- **Task instructions**:
The task calls for each record to be given again exactly.

++++ Records for this exercise

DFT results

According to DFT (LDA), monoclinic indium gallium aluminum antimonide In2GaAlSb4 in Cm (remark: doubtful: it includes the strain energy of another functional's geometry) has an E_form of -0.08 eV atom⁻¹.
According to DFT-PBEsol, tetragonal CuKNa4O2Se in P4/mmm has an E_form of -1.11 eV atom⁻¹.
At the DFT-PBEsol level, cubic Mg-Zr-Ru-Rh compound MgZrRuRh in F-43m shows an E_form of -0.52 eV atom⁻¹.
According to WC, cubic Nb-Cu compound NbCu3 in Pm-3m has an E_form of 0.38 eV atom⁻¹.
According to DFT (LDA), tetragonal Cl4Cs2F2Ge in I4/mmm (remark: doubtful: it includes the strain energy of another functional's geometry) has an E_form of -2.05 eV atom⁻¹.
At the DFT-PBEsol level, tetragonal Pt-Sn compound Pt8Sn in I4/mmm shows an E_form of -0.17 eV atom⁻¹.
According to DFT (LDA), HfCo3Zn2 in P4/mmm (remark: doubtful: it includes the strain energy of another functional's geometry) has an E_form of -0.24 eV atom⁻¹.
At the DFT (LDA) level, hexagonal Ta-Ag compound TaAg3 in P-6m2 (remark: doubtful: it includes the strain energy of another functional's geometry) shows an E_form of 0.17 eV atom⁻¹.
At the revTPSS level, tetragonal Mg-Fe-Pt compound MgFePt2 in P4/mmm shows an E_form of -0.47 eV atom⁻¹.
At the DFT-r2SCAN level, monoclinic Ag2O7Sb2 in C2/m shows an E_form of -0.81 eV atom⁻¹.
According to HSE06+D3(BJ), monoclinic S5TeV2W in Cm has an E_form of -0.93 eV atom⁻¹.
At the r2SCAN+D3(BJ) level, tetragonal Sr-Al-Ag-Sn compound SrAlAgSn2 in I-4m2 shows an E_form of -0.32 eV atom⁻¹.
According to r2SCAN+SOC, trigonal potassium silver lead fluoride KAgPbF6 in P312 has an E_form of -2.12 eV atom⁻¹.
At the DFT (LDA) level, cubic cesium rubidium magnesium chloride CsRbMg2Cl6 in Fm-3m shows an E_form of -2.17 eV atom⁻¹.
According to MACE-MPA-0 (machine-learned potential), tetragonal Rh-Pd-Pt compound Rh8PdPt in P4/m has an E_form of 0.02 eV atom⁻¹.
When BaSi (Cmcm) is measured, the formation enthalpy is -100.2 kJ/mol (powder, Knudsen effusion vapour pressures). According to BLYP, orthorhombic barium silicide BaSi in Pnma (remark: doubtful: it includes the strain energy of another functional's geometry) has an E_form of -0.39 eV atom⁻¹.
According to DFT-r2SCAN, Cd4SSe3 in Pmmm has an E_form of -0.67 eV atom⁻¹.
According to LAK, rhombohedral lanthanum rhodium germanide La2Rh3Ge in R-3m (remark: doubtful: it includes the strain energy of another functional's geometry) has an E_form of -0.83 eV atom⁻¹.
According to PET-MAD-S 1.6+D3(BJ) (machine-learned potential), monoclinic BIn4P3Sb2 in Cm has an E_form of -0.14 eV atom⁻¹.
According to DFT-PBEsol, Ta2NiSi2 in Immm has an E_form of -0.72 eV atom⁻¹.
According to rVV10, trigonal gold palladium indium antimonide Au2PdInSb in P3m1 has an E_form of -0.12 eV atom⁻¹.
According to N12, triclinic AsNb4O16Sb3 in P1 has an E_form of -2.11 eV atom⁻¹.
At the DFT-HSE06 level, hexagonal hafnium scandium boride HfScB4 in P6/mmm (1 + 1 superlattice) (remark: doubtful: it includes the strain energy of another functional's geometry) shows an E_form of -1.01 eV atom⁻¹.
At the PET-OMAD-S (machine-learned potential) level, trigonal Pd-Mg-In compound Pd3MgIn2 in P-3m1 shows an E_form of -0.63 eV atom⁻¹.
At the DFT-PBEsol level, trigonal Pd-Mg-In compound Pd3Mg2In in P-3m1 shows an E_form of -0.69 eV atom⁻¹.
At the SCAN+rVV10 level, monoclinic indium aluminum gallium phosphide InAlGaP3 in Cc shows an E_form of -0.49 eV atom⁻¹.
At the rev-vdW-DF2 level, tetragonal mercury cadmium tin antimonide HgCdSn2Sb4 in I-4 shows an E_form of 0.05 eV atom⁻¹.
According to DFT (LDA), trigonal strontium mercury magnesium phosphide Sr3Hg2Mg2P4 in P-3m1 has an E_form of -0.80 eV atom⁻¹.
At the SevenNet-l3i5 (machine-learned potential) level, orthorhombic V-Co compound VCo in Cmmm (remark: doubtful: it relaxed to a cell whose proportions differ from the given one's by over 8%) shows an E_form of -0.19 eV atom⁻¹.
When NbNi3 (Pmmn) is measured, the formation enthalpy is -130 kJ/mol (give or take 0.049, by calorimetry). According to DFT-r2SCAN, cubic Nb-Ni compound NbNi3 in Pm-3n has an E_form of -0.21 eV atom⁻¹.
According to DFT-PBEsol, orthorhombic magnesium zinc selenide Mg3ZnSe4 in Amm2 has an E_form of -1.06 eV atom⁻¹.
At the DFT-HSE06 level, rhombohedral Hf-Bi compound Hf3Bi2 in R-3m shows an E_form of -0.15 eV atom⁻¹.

++++++++

- **Solution for this problem**:
DFT results

According to DFT (LDA), monoclinic indium gallium aluminum antimonide In2GaAlSb4 in Cm (remark: doubtful: it includes the strain energy of another functional's geometry) has an E_form of -0.08 eV atom⁻¹.
According to DFT-PBEsol, tetragonal CuKNa4O2Se in P4/mmm has an E_form of -1.11 eV atom⁻¹.
At the DFT-PBEsol level, cubic Mg-Zr-Ru-Rh compound MgZrRuRh in F-43m shows an E_form of -0.52 eV atom⁻¹.
According to WC, cubic Nb-Cu compound NbCu3 in Pm-3m has an E_form of 0.38 eV atom⁻¹.
According to DFT (LDA), tetragonal Cl4Cs2F2Ge in I4/mmm (remark: doubtful: it includes the strain energy of another functional's geometry) has an E_form of -2.05 eV atom⁻¹.
At the DFT-PBEsol level, tetragonal Pt-Sn compound Pt8Sn in I4/mmm shows an E_form of -0.17 eV atom⁻¹.
According to DFT (LDA), HfCo3Zn2 in P4/mmm (remark: doubtful: it includes the strain energy of another functional's geometry) has an E_form of -0.24 eV atom⁻¹.
At the DFT (LDA) level, hexagonal Ta-Ag compound TaAg3 in P-6m2 (remark: doubtful: it includes the strain energy of another functional's geometry) shows an E_form of 0.17 eV atom⁻¹.
At the revTPSS level, tetragonal Mg-Fe-Pt compound MgFePt2 in P4/mmm shows an E_form of -0.47 eV atom⁻¹.
At the DFT-r2SCAN level, monoclinic Ag2O7Sb2 in C2/m shows an E_form of -0.81 eV atom⁻¹.
According to HSE06+D3(BJ), monoclinic S5TeV2W in Cm has an E_form of -0.93 eV atom⁻¹.
At the r2SCAN+D3(BJ) level, tetragonal Sr-Al-Ag-Sn compound SrAlAgSn2 in I-4m2 shows an E_form of -0.32 eV atom⁻¹.
According to r2SCAN+SOC, trigonal potassium silver lead fluoride KAgPbF6 in P312 has an E_form of -2.12 eV atom⁻¹.
At the DFT (LDA) level, cubic cesium rubidium magnesium chloride CsRbMg2Cl6 in Fm-3m shows an E_form of -2.17 eV atom⁻¹.
According to MACE-MPA-0 (machine-learned potential), tetragonal Rh-Pd-Pt compound Rh8PdPt in P4/m has an E_form of 0.02 eV atom⁻¹.
When BaSi (Cmcm) is measured, the formation enthalpy is -100.2 kJ/mol (powder, Knudsen effusion vapour pressures). According to BLYP, orthorhombic barium silicide BaSi in Pnma (remark: doubtful: it includes the strain energy of another functional's geometry) has an E_form of -0.39 eV atom⁻¹.
According to DFT-r2SCAN, Cd4SSe3 in Pmmm has an E_form of -0.67 eV atom⁻¹.
According to LAK, rhombohedral lanthanum rhodium germanide La2Rh3Ge in R-3m (remark: doubtful: it includes the strain energy of another functional's geometry) has an E_form of -0.83 eV atom⁻¹.
According to PET-MAD-S 1.6+D3(BJ) (machine-learned potential), monoclinic BIn4P3Sb2 in Cm has an E_form of -0.14 eV atom⁻¹.
According to DFT-PBEsol, Ta2NiSi2 in Immm has an E_form of -0.72 eV atom⁻¹.
According to rVV10, trigonal gold palladium indium antimonide Au2PdInSb in P3m1 has an E_form of -0.12 eV atom⁻¹.
According to N12, triclinic AsNb4O16Sb3 in P1 has an E_form of -2.11 eV atom⁻¹.
At the DFT-HSE06 level, hexagonal hafnium scandium boride HfScB4 in P6/mmm (1 + 1 superlattice) (remark: doubtful: it includes the strain energy of another functional's geometry) shows an E_form of -1.01 eV atom⁻¹.
At the PET-OMAD-S (machine-learned potential) level, trigonal Pd-Mg-In compound Pd3MgIn2 in P-3m1 shows an E_form of -0.63 eV atom⁻¹.
At the DFT-PBEsol level, trigonal Pd-Mg-In compound Pd3Mg2In in P-3m1 shows an E_form of -0.69 eV atom⁻¹.
At the SCAN+rVV10 level, monoclinic indium aluminum gallium phosphide InAlGaP3 in Cc shows an E_form of -0.49 eV atom⁻¹.
At the rev-vdW-DF2 level, tetragonal mercury cadmium tin antimonide HgCdSn2Sb4 in I-4 shows an E_form of 0.05 eV atom⁻¹.
According to DFT (LDA), trigonal strontium mercury magnesium phosphide Sr3Hg2Mg2P4 in P-3m1 has an E_form of -0.80 eV atom⁻¹.
At the SevenNet-l3i5 (machine-learned potential) level, orthorhombic V-Co compound VCo in Cmmm (remark: doubtful: it relaxed to a cell whose proportions differ from the given one's by over 8%) shows an E_form of -0.19 eV atom⁻¹.
When NbNi3 (Pmmn) is measured, the formation enthalpy is -130 kJ/mol (give or take 0.049, by calorimetry). According to DFT-r2SCAN, cubic Nb-Ni compound NbNi3 in Pm-3n has an E_form of -0.21 eV atom⁻¹.
According to DFT-PBEsol, orthorhombic magnesium zinc selenide Mg3ZnSe4 in Amm2 has an E_form of -1.06 eV atom⁻¹.
At the DFT-HSE06 level, rhombohedral Hf-Bi compound Hf3Bi2 in R-3m shows an E_form of -0.15 eV atom⁻¹.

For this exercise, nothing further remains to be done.